**What you are asked to do**
Answer these questions using the earnings call excerpt.
1. Which raw material does the speaker describe as important and out of the tariffs?
2. In which country is Acerinox studying several cases?
3. Which month does Esther Camós call the best of the quarter?

Still, it's soon to stand because we know what are the tariffs today, but we don't know what are going to be the tariffs tomorrow. What is clear is that everything related with raw materials will pass through the customers because it's a raw material cost. We are normally in our business through the alloy surcharge. We pass this cost to the customers. Let's see what happened until now. For example, ferrochrome is important for us and is out of the tariffs. Scrap is local scrap, so we don't have tariffs. It's not affecting. That's why the impact in surcharge is so low.

Tristan Gresser
Head of Steel Equity Research, BNP Paribas Exane

Okay. That's clear. Maybe a last one on the U.S. to wrap up. We've not seen too much of a decline in imports on the flat roll side in April. Have you seen Asian competitors which were already paying the tariffs taking share maybe from European players or other exporters, and is that putting pressure on the market? I think you mentioned in your remarks that you're negotiating with the U.S. maybe, or if I understood that correctly, does that mean that you think there's potential additional trade measures that could be implemented near term?

Bernardo Velázquez
CEO, Acerinox

Imports are in a stable way now. Some of the European players or some of the importers tried to accelerate the orders that they had in the ports in order to take this material before the tariffs were applied. Today, with the 90 days of impasse that we have now, everybody has a 10%, more or less, more or less the same. Negotiations is something that we cannot control. Additional trade defense measures, it is totally out of the tariff system. If we, I think, following the WTO rules in all the areas where we are applying, if there's an importer that is not fulfilling these rules and we can consider this an unfair competition, we will think and we will study to place or try to send to the trade court these cases of anti-dumping or anti-subsidy or anti-circumvention.

We are studying several cases in the United States.

Tristan Gresser
Head of Steel Equity Research, BNP Paribas Exane

Okay. Perfect. I'll leave it there. Thanks a lot.

Operator

Our next question today comes from Tom Zhang from Barclays. Your line is now open. Please go ahead.

Tom Zhang
Equity Research Analyst, Barclays

Yes, morning. Thanks for taking our questions. Two from me. The first one, just again on the guidance and around the building blocks. You have kind of said you have solid order books. It sounds like there will be some volume increase into Q2. It sounds like pricing can be fairly stable in the U.S. and Europe. Europe could be at a lower level. I was just wondering if there is anything you can say around cost movements into Q2. Do you think that will be fairly stable again? I guess we have seen European stainless scrap prices come down a little bit in the last month. Also, if you could clarify if there is any inventory valuation effects in the Q1 prints that might reverse in Q2, please. That was the first question.

Esther Camós
CFO, Acerinox

Thank you, Tom. Yeah, in terms of order book, as we said, we have a solid order book, especially in the States, and we are comfortable with the levels that we are achieving. We are increasing, which are continuously increasing both month by month. As I said, we have been increasing from January to February to March. March has been the best month for us in the quarter, and we expect continuing in that level for Q2 or even increase. That is more or less what we expect with the volumes. We will have a slight increase. It will not be the 29% that we are presenting compared to full quarter, but we will have an increase for the next quarter again in terms of volume. In terms of cost, you know that very much depends on the prices of the raw materials as well.

**Data below**
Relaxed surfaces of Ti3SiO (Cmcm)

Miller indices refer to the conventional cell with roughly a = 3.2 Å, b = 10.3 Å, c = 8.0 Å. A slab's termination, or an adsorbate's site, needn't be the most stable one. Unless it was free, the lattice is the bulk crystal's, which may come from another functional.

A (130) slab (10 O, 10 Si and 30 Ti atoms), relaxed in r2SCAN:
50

**Solution for this problem**
1. Ferrochrome.
2. The United States.
3. March.